In order to derive the optimal solution of the time-dependent Hamiltonian H(t) and state |ψ(t)〉, we define the action

$$\begin{equation} S = \int _0^T {\rm d}t (L_{\rm T}+L_{\rm S}+L_{\rm C}), \end{equation} \tag{ 1 }$$

as an integral between the initial and final time [25]. Each term is expressed as

$$\begin{equation} L_{\rm T} = \frac{\sqrt{\langle \dot{\psi }|(1-P)|\dot{\psi }\rangle }}{\Delta E}, \end{equation} \tag{ 2 }$$

$$\begin{equation} L_{\rm S} = {\rm i}\langle \phi |\dot{\psi }\rangle -\langle \phi |H|\psi \rangle +({\rm h.c.}), \end{equation} \tag{ 3 }$$

$$\begin{equation} L_{\rm C} = \sum _a \lambda _a f_a(H). \end{equation} \tag{ 4 }$$

We use the notations P = |ψ〉〈ψ|, ΔE² = 〈ψ|H²|ψ〉 − 〈ψ|H|ψ〉² and a dotted symbol for the time derivative.
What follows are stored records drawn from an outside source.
Relaxed structures from a DFT study of the aqueous cleavage of the Si-O bond of Si(OSiH3)2(OH)-OSiH3 (a cluster model of SiO2) by water (helped by acetic acid); 3 further explicit waters

They can include metastable forms and fragments. Learned potentials proposed many of the starting structures.

The reactants' complex (2 C, 22 H, 10 O and 4 Si atoms, singlet), relaxed in B3LYP-D4 in a continuum of water:
38
pbc="F F F"
O 0.917 -0.621 1.598
Si 0.185 -1.502 0.451
O 0.941 -2.929 0.259
Si 0.778 -4.536 -0.068
O -1.333 -1.772 0.941
Si -2.959 -1.648 0.706
O 0.189 -0.716 -0.973
Si 0.289 -0.906 -2.609
O -0.625 1.284 2.905
C -1.912 2.007 -1.647
C -1.233 2.081 -0.313
O -1.922 1.555 0.674
O -0.134 2.618 -0.148
O 1.35 3.105 2.178
O 2.369 2.223 -1.259
O 2.947 0.976 1.079
H 1.723 -0.067 1.381
H -0.34 -4.746 -1.021
H 2.046 -5.012 -0.664
H 0.503 -5.274 1.188
H -3.532 -3.014 0.754
H -3.55 -0.83 1.788
H -3.242 -1.041 -0.615
H 0.985 0.274 -3.17
H 1.05 -2.139 -2.923
H -1.074 -1.001 -3.18
H 0.054 1.998 2.883
H -0.117 0.5 2.596
H -2.413 1.038 -1.774
H -1.192 2.187 -2.454
H -2.687 2.791 -1.681
H -1.411 1.546 1.561
H 2.062 2.456 2.014
H 0.813 3.048 1.358
H 1.425 2.386 -1.044
H 2.357 1.687 -2.066
H 3.849 0.625 1.123
H 2.842 1.368 0.173

The products' complex (2 C, 22 H, 10 O and 4 Si atoms, singlet), relaxed in B3LYP-D4 in a continuum of water:
38
pbc="F F F"
O -1.747 -0.167 -1.189
Si -1.904 -0.138 0.426
O -3.073 -1.19 0.808
Si -3.571 -2.533 1.619
O -2.311 1.324 0.996
Si -2.122 2.96 1.022
O 0.847 -2.449 -0.032
Si 0.075 -3.442 -1.112
O 1.978 -0.655 -3.434
C 2.424 3.274 1.896
C 1.786 2.05 1.312
O 1.999 1.655 0.164
O 0.956 1.439 2.133
O 2.816 -0.908 -0.79
O 0.338 1.181 -2.108
O -0.492 -0.525 1.175
H -0.974 0.337 -1.58
H -4.573 -2.136 2.635
H -4.185 -3.471 0.652
H -2.414 -3.18 2.283
H -0.926 3.348 0.237
H -3.328 3.591 0.437
H -1.963 3.396 2.428
H 0.102 -2.858 -2.476
H 0.717 -4.78 -1.148
H -1.322 -3.58 -0.642
H 1.52 -1.455 -3.736
H 2.541 -0.383 -4.176
H 2.811 3.058 2.902
H 3.225 3.64 1.243
H 1.649 4.051 2
H 0.486 0.655 1.705
H 2.548 -0.048 -0.404
H 2.642 -0.809 -1.753
H 0.898 0.568 -2.633
H 0.869 1.373 -1.309
H 1.648 -1.91 -0.333
H 0.032 -1.28 0.781

An intermediate (2 C, 22 H, 10 O and 4 Si atoms, singlet), relaxed in B3LYP-D4 in a continuum of water:
38
pbc="F F F"
O -0.645 0.857 0.418
Si -0.24 -0.218 -0.78
O 1.34 -0.346 -1.248
Si 2.598 -1.353 -0.916
O -1.421 -0.898 -1.717
Si -1.935 -0.972 -3.277
O -0.187 -1.61 0.292
Si -0.952 -3.061 0.078
O -2.483 2.765 -1.693
C 0.536 -0.635 4.921
C 0.118 -0.631 3.482
O 0.817 -1.451 2.718
O -0.79 0.071 3.035
O -0.292 1.293 -1.99
O 1.743 2.96 -1.723
O 1.185 2.852 0.938
H -0.778 0.477 1.318
H 3.729 -0.928 -1.773
H 3.002 -1.252 0.507
H 2.256 -2.762 -1.228
H -2.783 -2.181 -3.402
H -2.737 0.223 -3.63
H -0.782 -1.082 -4.203
H -0.611 -3.681 -1.225
H -2.425 -2.936 0.192
H -0.468 -3.947 1.166
H -2.722 3.284 -2.478
H -2.375 3.421 -0.986
H 1.596 -0.346 4.991
H 0.447 -1.656 5.325
H -0.081 0.057 5.505
H 0.462 -1.463 1.771
H -1.101 1.874 -1.897
H 0.508 1.901 -1.943
H 2.602 2.544 -1.892
H 1.667 3.015 -0.736
H 0.476 2.18 0.795
H 0.729 3.634 1.285

An intermediate (2 C, 22 H, 10 O and 4 Si atoms, singlet), relaxed in B3LYP-D4 in a continuum of water:
38
pbc="F F F"
O 1.396 -0.619 -1.411
Si 1.095 0.669 -0.443
O 2.296 1.49 0.349
Si 3.098 2.905 0.055
O 0.922 1.807 -1.685
Si 0.978 1.835 -3.318
O 1.204 -0.481 1.125
Si 2.314 -0.253 2.375
O 1.349 -3.202 -0.495
C -2.767 -2.89 1.807
C -1.683 -1.904 1.467
O -0.478 -2.298 1.437
O -2.008 -0.692 1.255
O -4.185 0.443 0.031
O -2.378 1.995 -1.273
O -0.53 0.902 0.074
H 1.441 -1.531 -1.035
H 4.106 3.039 1.133
H 3.784 2.868 -1.258
H 2.171 4.059 0.102
H 2.289 1.359 -3.829
H 0.779 3.239 -3.756
H -0.094 0.996 -3.914
H 2.032 -1.377 3.3
H 2.085 1.022 3.084
H 3.701 -0.367 1.883
H 1.047 -3.802 -1.194
H 0.6 -3.14 0.131
H -2.921 -2.859 2.899
H -2.47 -3.91 1.531
H -3.714 -2.615 1.323
H 0.495 -1.252 1.252
H -3.508 -0.086 0.515
H -4.67 -0.198 -0.511
H -3.127 1.46 -0.896
H -2.36 1.787 -2.22
H -1.09 0.203 0.653
H -1.2 1.396 -0.543
Relaxed crystal structures

Co2Au2O5 (Cm), relaxed in r2SCAN+U:
{"group": "Cm", "cell": {"a": 5.043, "b": 2.856, "c": 13.979, "beta": 97.78}, "sites": [["Co", "2a", 0, 0, 0], ["Co", "2a", 0.4019, 0, 0.2909], ["Au", "2a", 0.1057, 0, 0.5101], ["Au", "2a", 0.2067, 0, 0.7807], ["O", "2a", 0.0441, 0, 0.6454], ["O", "2a", 0.0958, 0, 0.3618], ["O", "2a", 0.3049, 0, 0.9291], ["O", "2a", 0.6905, 0, 0.0629], ["O", "2a", 0.7107, 0, 0.228]]}

Co2Au2O5 (P-1), relaxed in r2SCAN+U:
{"group": "P-1", "cell": {"a": 2.991, "b": 6.679, "c": 10.977, "alpha": 88.13, "beta": 84.58, "gamma": 90.19}, "sites": [["Co", "2i", 0.7115, 0.0627, 0.1146], ["Co", "2i", 0.1548, 0.2608, 0.3154], ["Au", "1f", 0.5, 0, 0.5], ["Au", "1h", 0.5, 0.5, 0.5], ["Au", "2i", 0.2129, 0.5707, 0.1077], ["O", "2i", 0.2232, 0.876, 0.0786], ["O", "2i", 0.2006, 0.2619, 0.1449], ["O", "2i", 0.6557, 0.0741, 0.3176], ["O", "2i", 0.6578, 0.4452, 0.3217], ["O", "2i", 0.1532, 0.2499, 0.4898]]}

Co3Au2O6 (P-3m1), relaxed in r2SCAN+U:
{"group": "P-3m1", "cell": {"a": 2.867, "c": 16.417}, "sites": [["Co", "1a", 0, 0, 0], ["Co", "2c", 0, 0, 0.3705], ["Au", "2d", "1/3", "2/3", 0.1852], ["O", "2d", "1/3", "2/3", 0.0584], ["O", "2d", "1/3", "2/3", 0.3097], ["O", "2d", "1/3", "2/3", 0.5769]]}

Co2Au2O5 (P-1), relaxed in r2SCAN+U:
{"group": "P-1", "cell": {"a": 2.976, "b": 6.228, "c": 13.348, "alpha": 95.72, "beta": 95.91, "gamma": 103.48}, "sites": [["Co", "2i", 0.2149, 0.0155, 0.4063], ["Co", "2i", 0.4786, 0.7792, 0.1981], ["Au", "1a", 0, 0, 0], ["Au", "1g", 0, 0.5, 0.5], ["Au", "2i", 0.2054, 0.6593, 0.7599], ["O", "2i", 0.0037, 0.8798, 0.1314], ["O", "2i", 0.1781, 0.8365, 0.5163], ["O", "2i", 0.2867, 0.2459, 0.3229], ["O", "2i", 0.3148, 0.4578, 0.1606], ["O", "2i", 0.3917, 0.135, 0.6627]]}

Co2Au2O5 (C2/m), relaxed in r2SCAN+U:
{"group": "C2/m", "cell": {"a": 10.353, "b": 5.954, "c": 16.129, "beta": 103.29}, "sites": [["Co", "2a", 0, 0, 0], ["Co", "2b", 0, 0.5, 0], ["Co", "4e", 0.25, 0.25, 0], ["Co", "4i", 0.3865, 0, 0.1404], ["Co", "4i", 0.7328, 0, 0.1862], ["Au", "4i", 0.2782, 0, 0.3068], ["Au", "8j", 0.5283, 0.2539, 0.3063], ["Au", "4f", 0.25, 0.25, 0.5], ["O", "4i", 0.6894, 0, 0.0646], ["O", "4i", 0.2023, 0, 0.062], ["O", "8j", 0.4327, 0.2334, 0.0613], ["O", "4i", 0.5683, 0, 0.2308], ["O", "8j", 0.8421, 0.2684, 0.2328], ["O", "4i", 0.9842, 0, 0.3753], ["O", "8j", 0.7165, 0.2529, 0.372]]}

Co2Au2O5 (P-3m1), relaxed in r2SCAN+U:
{"group": "P-3m1", "cell": {"a": 5.998, "c": 28.662}, "sites": [["Au", "1a", 0, 0, 0], ["Au", "3e", 0.5, 0, 0], ["Au", "6i", 0.1679, 0.8321, 0.2706], ["Au", "6i", 0.499, 0.501, 0.4262], ["Co", "2d", "1/3", "2/3", 0.106], ["Co", "6i", 0.8338, 0.1662, 0.1033], ["Co", "2c", 0, 0, 0.1808], ["Co", "2d", "1/3", "2/3", 0.7955], ["Co", "2d", "1/3", "2/3", 0.6624], ["Co", "2c", 0, 0, 0.4301], ["O", "2c", 0, 0, 0.0708], ["O", "6i", 0.4989, 0.5011, 0.0721], ["O", "2d", "1/3", "2/3", 0.8627], ["O", "6i", 0.1588, 0.8412, 0.1369], ["O", "6i", 0.8461, 0.1539, 0.2304], ["O", "6i", 0.4899, 0.5101, 0.3074], ["O", "6i", 0.8226, 0.1774, 0.388], ["O", "6i", 0.1744, 0.8256, 0.4619]]}

Co2Au2O5 (P42mc), relaxed in r2SCAN+U:
{"group": "P4_2mc", "cell": {"a": 6.664, "c": 5.59}, "sites": [["Co", "4d", 0.2049, 0, 0], ["Au", "4e", 0.2883, 0.5, 0.206], ["O", "2a", 0, 0, 0.2475], ["O", "8f", 0.2796, 0.2852, 0.457]]}

Co2Au2O5 (C2/m), relaxed in r2SCAN+U:
{"group": "C2/m", "cell": {"a": 26.568, "b": 2.879, "c": 12.072, "beta": 112.61}, "sites": [["Co", "4i", 0.0457, 0, 0.1553], ["Co", "4i", 0.1526, 0, 0.7022], ["Co", "4i", 0.2454, 0, 0.2456], ["Co", "4i", 0.3569, 0, 0.8048], ["Au", "4i", 0.2002, 0, 0.4746], ["Au", "4i", 0.3025, 0, 0.0262], ["Au", "4i", 0.3999, 0, 0.5676], ["Au", "4i", 0.447, 0, 0.2302], ["O", "4i", 0.0011, 0, 0.2484], ["O", "4i", 0.1031, 0, 0.0996], ["O", "4i", 0.1073, 0, 0.7893], ["O", "4i", 0.1859, 0, 0.2961], ["O", "4i", 0.2143, 0, 0.6539], ["O", "4i", 0.2951, 0, 0.854], ["O", "4i", 0.3063, 0, 0.1975], ["O", "4i", 0.3865, 0, 0.3942], ["O", "4i", 0.4137, 0, 0.7463], ["O", "4i", 0.4968, 0, 0.9385]]}

Relaxed surfaces of CaPdO3 (Cmcm)

Miller indices refer to the conventional cell with roughly a = 3.1 Å, b = 9.9 Å, c = 7.3 Å. A slab's termination, or an adsorbate's site, needn't be the most stable one. Unless it was free, the lattice is the bulk crystal's, which may come from another functional.

A (130) slab (10 Ca, 30 O and 10 Pd atoms), relaxed in r2SCAN:
50
Lattice="6.7617 0 0 0 7.3668 0 0 0 25.125" pbc="T T F"
O 4.133 1.842 7.475
Ca 1.763 1.842 7.584
O 6.58 0.33 7.879
O 6.58 3.353 7.879
Pd 4.658 0.046 8.122
Pd 4.658 3.637 8.122
O 2.619 3.97 8.326
O 2.619 7.08 8.326
Ca 0.821 5.525 8.371
O 5.278 5.525 8.485
O 1.956 1.842 9.804
Ca 6.449 1.842 9.761
O 4.482 0.335 10.057
O 4.482 3.348 10.057
Pd 2.499 3.686 10.322
Pd 2.499 7.364 10.322
O 0.542 4.036 10.567
O 0.542 7.014 10.567
O 3.104 5.525 10.798
Ca 5.423 5.525 10.789
O 6.57 1.842 12.043
Ca 4.289 1.842 12.072
O 2.375 0.343 12.354
O 2.375 3.341 12.354
Pd 0.384 0 12.562
Pd 0.384 3.683 12.562
O 5.155 4.026 12.771
O 5.155 7.024 12.771
O 0.959 5.525 13.082
Ca 3.24 5.525 13.053
Ca 2.107 1.842 14.336
O 4.425 1.842 14.327
O 0.225 0.353 14.558
O 0.225 3.331 14.558
Pd 5.031 0.003 14.803
Pd 5.031 3.68 14.803
O 3.048 4.018 15.068
O 3.048 7.032 15.068
O 5.574 5.525 15.321
Ca 1.08 5.525 15.364
O 2.252 1.842 16.64
O 4.91 0.287 16.799
Ca 6.709 1.842 16.754
O 4.91 3.396 16.799
Pd 2.871 3.729 17.003
Pd 2.871 7.321 17.003
O 0.95 4.014 17.246
O 0.95 7.036 17.246
Ca 5.766 5.525 17.541
O 3.397 5.525 17.65

A (011) slab (8 Ca, 24 O and 8 Pd atoms), relaxed in r2SCAN:
40
Lattice="3.0957 0 0 0 12.2842 0 0 0 25.9476" pbc="T T F"
O 0 5.034 7.499
O 1.548 2.553 7.622
O 0 8.328 7.979
Ca 1.548 6.34 8.402
Pd 1.548 9.514 8.466
Pd 0 3.425 8.552
Ca 1.548 0.43 8.723
O 0 10.86 8.684
O 1.548 4.266 9.609
O 0 1.693 9.665
O 0 6.629 10.378
O 1.548 9.172 10.452
O 1.548 12.24 11.084
Ca 0 4.315 11.433
Pd 1.548 7.413 11.42
Ca 0 10.449 11.55
Pd 0 1.199 11.584
O 1.548 2.428 12.044
O 1.548 5.688 12.42
O 0 8.217 12.491
O 0 0.724 13.527
O 1.548 10.48 13.457
O 0 3.985 13.903
Pd 1.548 5.213 14.363
Ca 1.548 8.248 14.398
Ca 1.548 2.097 14.514
Pd 0 11.284 14.528
O 0 6.456 14.863
O 0 9.525 15.496
O 1.548 12.068 15.57
O 0 2.147 16.338
O 1.548 4.72 16.283
Ca 0 5.982 17.224
O 1.548 7.837 17.264
Pd 1.548 2.988 17.395
Ca 0 0.073 17.545
Pd 0 9.183 17.481
O 1.548 10.368 17.968
O 0 3.86 18.326
O 1.548 1.379 18.448

A (001) slab (4 Ca, 12 O and 4 Pd atoms), relaxed in r2SCAN with the first 7 atoms held:
20
Lattice="3.0957 0 0 1.5479 4.9151 0 0 0 28.2601" pbc="T T F"
O 3.096 3.642 12.687
Pd 0 0 13.035
O 1.548 1.274 13.383
Ca 3.096 2.473 14.877
O 1.548 4.143 14.877
O 1.548 1.274 16.37
Pd 0 0 16.718
O 1.548 4.099 7.471
Ca 3.096 2.566 7.726
O 1.548 1.179 8.891
Pd 1.548 4.84 9.324
O 3.096 3.593 9.749
O 3.096 0.76 11.177
Ca 1.548 2.408 11.234
O 3.096 3.649 17.073
O 3.096 0.824 18.525
Ca 1.548 2.501 18.684
O 3.096 3.699 20.021
Pd 3.096 0.045 20.299
O 1.548 1.209 20.716

A (131) slab (20 Ca, 60 O and 20 Pd atoms), relaxed in r2SCAN:
100
Lattice="7.9908 0 0 -3.5979 13.036 0 0 0 25.7805" pbc="T T F"
O 2.903 3.521 7.881
O 1.178 9.911 7.939
Pd 4.148 2.075 8.085
O 5.377 0.629 8.444
O 3.463 7.334 8.434
O 0.439 3.058 8.536
Ca 4.242 5.293 8.472
O 6.043 6.624 8.524
O -1.258 9.403 8.523
Ca 2.504 11.575 8.547
O -0.031 0.113 8.596
O 5.745 3.481 8.644
Ca -0.028 5.362 8.59
Ca -1.78 11.638 8.59
Pd 6.997 1.794 8.705
Pd 5.098 8.354 8.702
O 4.226 10.18 8.785
O 2.585 1.077 9.013
O 0.617 7.449 9.49
Pd 2.086 2.994 9.605
Pd 0.425 9.368 9.56
O 1.809 4.925 10.025
O 0.137 11.391 9.953
Ca 2.653 7.069 10.547
O 6.442 1.904 10.629
O 4.712 8.438 10.627
Ca 4.508 0.454 10.652
O 3.825 2.725 10.683
Pd 5.536 3.726 10.731
O -0.739 4.769 10.695
O 2.132 9.288 10.662
O -2.419 11.314 10.749
Ca 0.614 0.48 10.811
Ca -1.292 7 10.806
Pd 3.859 10.276 10.779
O 4.634 5.528 10.851
O 2.951 12.069 10.911
O 1.198 2.715 11.455
O -0.535 9.244 11.451
Pd 0.925 4.708 11.817
Pd -0.745 11.215 11.785
O 2.591 0.178 12.133
O 0.665 6.674 12.195
O 5.281 3.819 12.739
Ca 3.267 2.375 12.839
O 2.641 4.576 12.83
Ca 1.461 8.878 12.792
O 3.542 10.329 12.802
O 0.953 11.098 12.832
Ca 7.318 2.353 12.942
Pd 4.337 5.626 12.865
O 6.033 6.666 12.948
Pd 2.65 12.139 12.915
O 7.943 0.153 12.951
O 5.304 0.909 13.041
O 3.444 7.436 12.979
Ca 5.526 8.887 12.988
O 0.003 4.55 13.647
O -1.669 11.09 13.586
Pd 1.669 0.02 13.963
Pd -0.259 6.55 13.995
O 1.396 2.013 14.325
O -0.469 8.521 14.33
O 4.036 5.695 14.87
O 2.353 12.236 14.929
Pd 5.049 1.003 15.05
Ca 1.98 4.249 14.97
O 1.415 6.45 15.032
Pd 3.128 7.489 15.002
Ca 0.288 10.764 14.974
O 6.76 2.004 15.097
Ca 6.076 4.275 15.128
O 4.855 8.477 15.119
O -0.265 12.995 15.085
O 4.142 2.825 15.151
O 2.275 9.326 15.154
Ca 4.333 10.696 15.234
O -1.141 6.374 15.827
O -2.813 12.84 15.755
Pd 0.508 1.734 16.175
Pd -1.429 8.396 16.221
O -1.621 10.315 16.291
O 0.009 3.652 16.767
O 2.761 7.585 16.995
O 4.839 1.247 17.137
Pd 3.588 2.935 17.075
Pd 1.888 9.411 17.078
O 2.154 1.67 17.245
O 2.625 4.615 17.184
Ca 0.776 6.127 17.19
Ca 4.483 6.19 17.233
Ca -0.976 12.403 17.191
O 5.208 4.099 17.337
O 0.254 8.361 17.257
O 3.524 10.43 17.347
O 0.944 11.14 17.257
Ca 2.745 12.472 17.309
Pd 6.436 2.654 17.695
O 5.808 7.853 17.842
O -0.309 1.207 17.9

Relaxed structures: La3ScSn12

One point defect at a time was put into La3ScSn12: Sn vacancy (site 3 of 5); Sn vacancy (site 5 of 5); N interstitial. The perfect cell has 32 atoms. Its lattice was held, and the atoms relaxed.

A neutral Sn vacancy (site 3 of 5) in La3ScSn12 (P4/mmm), 32-atom cell, relaxed in r2SCAN:
{"group": "I4mm", "cell": {"a": 6.755, "c": 37.579}, "sites": [["La", "4b", 0, 0.5, 0.128], ["La", "4b", 0, 0.5, 0.3724], ["La", "4b", 0, 0.5, 0.4998], ["Sc", "4b", 0, 0.5, 0.2499], ["Sn", "2a", 0, 0, 0.0002], ["Sn", "2a", 0, 0, 0.2499], ["Sn", "2a", 0, 0, 0.3704], ["Sn", "2a", 0, 0, 0.505], ["Sn", "2a", 0, 0, 0.6269], ["Sn", "2a", 0, 0, 0.7473], ["Sn", "2a", 0, 0, 0.8734], ["Sn", "8c", 0.2441, 0.2441, 0.1915], ["Sn", "8c", 0.2466, 0.2466, 0.065], ["Sn", "8c", 0.2494, 0.2494, 0.8073], ["Sn", "8c", 0.2498, 0.2498, 0.936]]}

A neutral Sn vacancy (site 3 of 5) in La3ScSn12 (P4/mmm), 32-atom cell, relaxed in PBEsol:
{"group": "I4mm", "cell": {"a": 6.67, "c": 37.098}, "sites": [["La", "4b", 0, 0.5, 0], ["La", "4b", 0, 0.5, 0.1277], ["La", "4b", 0, 0.5, 0.3727], ["Sc", "4b", 0, 0.5, 0.2498], ["Sn", "2a", 0, 0, 0.0001], ["Sn", "2a", 0, 0, 0.2499], ["Sn", "2a", 0, 0, 0.3711], ["Sn", "2a", 0, 0, 0.5041], ["Sn", "2a", 0, 0, 0.6269], ["Sn", "2a", 0, 0, 0.7473], ["Sn", "2a", 0, 0, 0.8734], ["Sn", "8c", 0.2443, 0.2443, 0.1908], ["Sn", "8c", 0.2456, 0.2456, 0.0649], ["Sn", "8c", 0.2488, 0.2488, 0.8078], ["Sn", "8c", 0.2491, 0.2491, 0.4363]]}

A neutral Sn vacancy (site 5 of 5) in La3ScSn12 (P4/mmm), 32-atom cell, relaxed in r2SCAN:
31
Lattice="-4.7768 4.7768 0 -4.7768 -4.7768 0 0 4.7768 18.7894" pbc="T T T"
La -4.777 0.036 0.022
La -4.777 4.741 0.022
Sn -7.137 -2.388 0.053
Sn -2.417 -2.388 0.053
Sn -4.777 -2.388 2.399
Sn -7.165 0 2.445
Sn -2.388 0 2.445
Sn -4.777 2.388 2.494
La -4.777 -0.012 4.823
La -4.777 4.789 4.823
Sn -7.186 2.388 4.939
Sn -2.368 2.388 4.939
Sn -4.777 2.388 7.235
Sn -7.165 0 7.255
Sn -2.388 0 7.255
Sn -7.333 2.388 9.233
Sn -2.221 2.388 9.233
Sc -4.777 0.124 9.412
Sc -4.777 4.653 9.412
Sn -4.777 2.388 11.485
Sn -7.165 4.777 11.507
Sn -2.388 4.777 11.507
Sn -4.777 7.165 11.478
La -4.777 0.026 13.944
La -4.777 4.751 13.944
Sn -7.179 2.388 13.988
Sn -2.375 2.388 13.988
Sn -4.777 2.388 16.398
Sn -7.165 4.777 16.375
Sn -2.388 4.777 16.375
Sn -4.777 7.165 16.356

A neutral Sn vacancy (site 5 of 5) in La3ScSn12 (P4/mmm), 32-atom cell, relaxed in PBEsol:
31
Lattice="-4.7162 4.7162 0 -4.7162 -4.7162 0 0 4.7162 18.5492" pbc="T T T"
Sn -7.056 -2.358 0.037
Sn -2.376 -2.358 0.037
La -4.716 0.025 0.023
La -4.716 4.691 0.023
Sn -4.716 -2.358 2.378
Sn -7.074 0 2.409
Sn -2.358 0 2.409
Sn -4.716 2.358 2.445
La -4.716 -0.001 4.753
La -4.716 4.717 4.753
Sn -7.107 2.358 4.851
Sn -2.326 2.358 4.851
Sn -7.074 0 7.138
Sn -2.358 0 7.138
Sn -4.716 2.358 7.135
Sn -7.254 2.358 9.114
Sn -2.179 2.358 9.114
Sc -4.716 0.107 9.294
Sc -4.716 4.609 9.294
Sn -4.716 2.358 11.356
Sn -7.074 4.716 11.38
Sn -2.358 4.716 11.38
Sn -4.716 7.074 11.381
La -4.716 0.024 13.786
Sn -7.084 2.358 13.799
Sn -2.348 2.358 13.799
La -4.716 4.693 13.786
Sn -4.716 2.358 16.191
Sn -7.074 4.716 16.174
Sn -2.358 4.716 16.174
Sn -4.716 7.074 16.16

A neutral N interstitial in La3ScSn12 (P4/mmm), 32-atom cell, relaxed in r2SCAN:
{"group": "Fmm2", "cell": {"a": 9.554, "b": 37.579, "c": 9.554}, "sites": [["La", "8b", 0.25, 0.25, 0.0058], ["La", "16e", 0.249, 0.1231, 0.0059], ["N", "4a", 0, 0, 0.0494], ["Sc", "8d", 0.2179, 0, 0.0126], ["Sn", "4a", 0, 0, 0.2843], ["Sn", "4a", 0, 0, 0.7267], ["Sn", "8c", 0, 0.0595, 0.5095], ["Sn", "8c", 0, 0.0612, 0.9962], ["Sn", "8c", 0, 0.1241, 0.2572], ["Sn", "8c", 0, 0.1246, 0.7534], ["Sn", "8c", 0, 0.1865, 0.0082], ["Sn", "8c", 0, 0.1866, 0.5052], ["Sn", "8c", 0, 0.2499, 0.7558], ["Sn", "16e", 0.2497, 0.0575, 0.2585], ["Sn", "16e", 0.2497, 0.1864, 0.256]]}

A neutral N interstitial in La3ScSn12 (P4/mmm), 32-atom cell, relaxed in PBEsol:
{"group": "Fmm2", "cell": {"a": 9.432, "b": 37.098, "c": 9.432}, "sites": [["La", "8b", 0.25, 0.25, 0.0061], ["La", "16e", 0.2497, 0.1235, 0.0061], ["N", "4a", 0, 0, 0.0412], ["Sc", "8d", 0.221, 0, 0.0091], ["Sn", "4a", 0, 0, 0.282], ["Sn", "4a", 0, 0, 0.7323], ["Sn", "8c", 0, 0.0597, 0.5104], ["Sn", "8c", 0, 0.0621, 0.0007], ["Sn", "8c", 0, 0.124, 0.2575], ["Sn", "8c", 0, 0.1245, 0.7541], ["Sn", "8c", 0, 0.1866, 0.0075], ["Sn", "8c", 0, 0.1867, 0.5057], ["Sn", "8c", 0, 0.2499, 0.7561], ["Sn", "16e", 0.2495, 0.0582, 0.2576], ["Sn", "16e", 0.2498, 0.1866, 0.2562]]}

L_T dt represents the Fubini–Study distance 〈dψ|(1 − P)|dψ〉 divided by ΔE. The energy variance ΔE plays the role of the velocity in quantum systems [28], which means that ∫L_T dt represents the time to be taken for the evolution of the quantum state. The other two terms are introduced to impose constraints which must hold throughout the evolution. The Schrödinger equation ${\rm i}|\dot{\psi }\rangle =H|\psi \rangle$ is implemented by L_S and other constraints f_a(H) = 0 by L_C. |ϕ〉 and λ_a represent the Lagrange multipliers. They are determined in course of the calculation.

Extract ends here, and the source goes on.